On Friday, there was a 1.6% drop in European stocks, as investor sentiment took a beating due to two major global financial institutions issuing recession warnings and bets of a big interest rate hike from the US central bank in the coming week.
Stocks down
The pan-European STOXX 600 index suffered because of the decline in the markets, as it recorded its worst week in the last three months.
Its losses for the day were around 2.9%, as all prominent sectoral indexes were trading in the red, with real estate stocks being the only exception.
The biggest drag was recorded in healthcare, industrials, and financials. On Thursday, FedEx Corp had withdrawn its financial forecast, which saw logistics and delivery companies in Europe tumble.
This was over worries about a global slowdown in demand. There was a decline between 4% and 8% in shares of Royal Mail Plc, DSV Panalpina, Kuehne & Nagel, and Deutsche Post.
Late on Thursday, the World Bank also stated that the global economy was moving towards a recession, with central banks being aggressive in their battle against inflation.

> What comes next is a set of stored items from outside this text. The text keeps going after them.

| compound | space group | system | method | remark | result |
|---|---|---|---|---|---|
| Mn$_4$AlGeC$_2$ | P$\bar{6}$m2 | Al–Ge antisite pair, charge: 0 | ML-r2SCAN | - | energy to exchange two nearby atoms -0.1 eV |
| V$_6$O$_5$F$_{19}$ | Cm | - | ML-HSE06 | - | electronic permittivity 2.8 |
| Y2ZrCoIr4Rh | Imma | - | ML-r2SCAN | - | estimated band gap 0.0 eV |
| LaAlP$_2$O$_8$ | I4/mmm | - | ML-r2SCAN | without LO-TO splitting | top optical phonon 1149 cm-1 |
| aluminum (110)/single-layer MoSSe (S side down) | - | - | ML-r2SCAN+rVV10 with HSE06 band edges | this method failed a lab check | electron barrier 0.3 eV |
| Ba$_6$LaSiSn$_2$P$_{13}$Au$_3$ | P1 | - | ML-r2SCAN | - | estimated band gap 0.0 eV |
| ScCdSe$_2$I | C2/m | - | ML-r2SCAN+rVV10 | - | hole mass 0.6 m_e |
| amorphous Sc$_{0.47}$Ti$_{0.35}$Al$_{0.18}$O$_x$ | - | - | ML-r2SCAN+rVV10 | a learned potential made the glass | formation energy -3.5 eV/atom |
| monolayer antimonene on Co(0001) | - | - | ML-r2SCAN+rVV10 | - | unrelaxed work of separation 1.5 J/m² |
| Mg2Ag3Ga | P21/m | - | ML-r2SCAN | - | bulk modulus 77 GPa |
| Sr4CoO6 | R-3c | - | ML-r2SCAN+U+rVV10 | - | shear modulus 61 GPa |
| EuBaRh$_4$ | Imm2 | - | ML-PBEsol | - | energy of formation -0.3 eV/atom |
| Ra$_2$ZrPt$_3$Se$_2$S$_6$ | P$\bar{3}$m1 | - | ML-r2SCAN | - | energy of formation -1.3 eV/atom |
| orthorhombic CsS (101)/silica (001) [P4$_3$2$_1$2] junction | - | - | ML-r2SCAN+rVV10 with HSE06 band edges | - | valence offset (film less substrate) 4.4 eV |
| hexagonal zirconium diboride (11$\bar{2}$0)/tetragonal barium titanate (100) stack | - | - | ML-r2SCAN+rVV10 | this method failed a lab check | work of separation 2.3 J/m² |
| Ba$_2$AgIn$_4$Al$_3$ | P$\bar{4}$m2 | - | ML-r2SCAN | - | plasma frequency 3.8 eV |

A fitted model's guesses for materials that may not exist (not first-principles results).

At the ML-r2SCAN+D4 level, the ScRh (210) surface in No. 129 shows an electron work function of 3.5 eV. At the ML-r2SCAN, quasi-harmonic to first order level, MnZn4 in No. 87 shows a r²SCAN orientation-averaged coefficient of linear thermal expansion at room temperature of 22 ppm/K.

K4Ge(P2S6)2 in C2/c, No. 15, (111) surface
functional: ML-r2SCAN+rVV10
ionization energy: 5.38 eV

Pa-3 FeS2(100) on Pnnm OsP2(101)
functional: ML-r2SCAN+rVV10 with HSE06 band edges
valence band offset (FeS2 relative to OsP2): -1.16 eV

Al3NiRu in P21/c
functional: ML-r2SCAN meta-GGA
shear modulus: 88 GPa

a-Se42Sb36Ca22
functional: ML-r2SCAN with HSE06's shift
remark: a learned potential made the glass; this method failed a lab check
estimated Tauc gap: 1.28 eV

Hf2CuZn in P4/mmm
functional: ML-r2SCAN meta-GGA
plasma energy: 3.96 eV

SrThGe3AsIr2Ru2 in P-4m2, No. 115
functional: ML-r2SCAN meta-GGA
ΔE_f: -0.76 eV atom⁻¹

NiSi2(110) (fluorite structure)/Sb(0001) interface
functional: ML-r2SCAN+rVV10
remark: this method failed a lab check
ideal work of separation (W_sep): 0.74 J/m2

LiBSi2Al2 in P-3m1, No. 164, (10-11) surface
functional: ML-r2SCAN meta-GGA
work function: 3.92 eV

KAcB3N4 in Pmmm, No. 47
functional: ML-r2SCAN, quasi-harmonic to first order
average linear CTE at 300 K (r2SCAN): 10.6 ×10⁻⁶ K⁻¹

interface of AlAs1−xPx (x = 0.6875) with Si0.21875Ge0.6875Sn0.09375 (substrate: Ge(001))
functional: ML-HSE06 + spin-orbit coupling
remark: this method failed a lab check
valence band offset (AlAs0.3125P0.6875 relative to Si0.21875Ge0.6875Sn0.09375): -1.35 eV

AgNpCdGeSe4 in I-4, No. 82, (100) surface
functional: ML-r2SCAN+rVV10
γ_surf: 0.48 J/m2

Sr3B2N4 in Cmmm, No. 65
functional: ML-r2SCAN meta-GGA
remark: without LO-TO splitting
highest phonon wavenumber at q = 0 (without LO–TO splitting): 1816 cm⁻¹

Ca6Tb3Mg8Sc in P-3m1, No. 164
functional: ML-r2SCAN meta-GGA
ΔE_f: -0.03 eV atom⁻¹

GaSe(0001) [P63/mmc]/Te(10-10) [P3121] stack
functional: ML-r2SCAN+rVV10
remark: this method failed a lab check
separation work: 0.22 J/m2

Sr5Al3F19 in I4/m
functional: ML-r2SCAN meta-GGA
remark: without LO-TO splitting
highest phonon wavenumber at q = 0 (without LO–TO splitting): 674 cm⁻¹

Ca2AuN in Cmcm, No. 63, neutral missing gold atom, Au-rich
functional: ML-r2SCAN meta-GGA
defect formation energy: 0.70 eV

YVO4(100) (zircon structure)/Pd(001) interface
functional: ML-r2SCAN+rVV10 with HSE06 band edges
electron Schottky barrier: 0.75 eV

C28H24N6PbO4S4 in P-1, No. 2
functional: ML-r2SCAN+rVV10
conduction-band effective mass: 6.3 m0

Cr6Ni3Te2Ir9 in P3m1, No. 156
functional: ML-r2SCAN meta-GGA
estimated E_g: 0.00 eV

Fe3In3Si2 in P-1, No. 2, (01-1) surface
functional: ML-r2SCAN meta-GGA
γ_surf: 0.80 J/m2

Cd2BeTe2Se in Imm2, No. 44
functional: ML-DD-r2SCANH with spin-orbit coupling
estimated E_g: 2.19 eV

Ac2CuSbSe5 in Pnma, No. 62
functional: ML-r2SCAN meta-GGA
electronic dielectric permittivity ε_el (r2SCAN meta-GGA): 11.2

FrRa2Ni2F9 in R3m
functional: ML-r2SCAN+U
conduction-band effective mass: 13.1 m0

interface of CaHfO3 with NaxAg1−xTaO3 (x = 0.5) (substrate: BiInO3(001))
functional: an ML model of a dielectric-dependent hybrid + spin-orbit coupling
remark: this method failed a lab check
conduction band offset (Na0.5Ag0.5TaO3 relative to CaHfO3): -2.34 eV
# Neural-network predictions for known or invented materials (not calculations)

[ML-r2SCAN+rVV10] 1L ZrS2 on an IrO2(110) electrode: unrelaxed work of adhesion = 0.37 J/m²
[ML-r2SCAN] (010)-oriented orthorhombic Ni2Ga4Zn2VLa3 surface in Cmcm: E_surf = 1.12 J/m²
Task: estimate the ML-r2SCAN+rVV10 result for Y6Ge2AsTe3 [C2/m].
Answer: reflectance at a wavelength of 550 nm 34.4 %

Likewise, the International Monetary Fund (IMF) also asserted that it expected the third quarter to show a slowdown in the economy.
Fed meeting
Market analysts said that the World Bank had highlighted inflation risks because the monetary policy tightening appears to be synchronized in a number of countries.
They said that if the impact of these interest rates is compounded, it could result in a steeper slowdown in growth globally.
All focus has now shifted towards the meeting of the US Federal Reserve, which is scheduled to meet on September 20th and 21st.
It is expected to deliver its third interest rate hike of 75 basis points after it has already increased interest rates this year by 225 basis points.
Other declines
There was also a 1.7% dip in Uniper SE, as the German gas importer has been struggling of late. This was after Russia halted supplies of natural gas via a major pipeline earlier this month.
This has made it difficult for the company to keep up with its rising costs and Russia has not given any deadline as to when they may resume supplies.
So far, there has already been a 1.7% decline in the STOXX 600 index, which puts it on course for its second consecutive monthly decline.
This is because investors are worried about the energy crisis and soaring prices in the euro zone. However, the UK markets are also not doing so good.
There was a 0.6% drop in the benchmark FTSE 100 index in the UK after data showed a higher than expected fall in retail sales in the month of August.
This was yet another indication that the British economy is moving towards a recession. However, as the British pound weakened, the decline in the exporter-heavy index was the least throughout Europe.
The energy crisis has also seen the euro suffer this year, as it has gone below parity against the US dollar.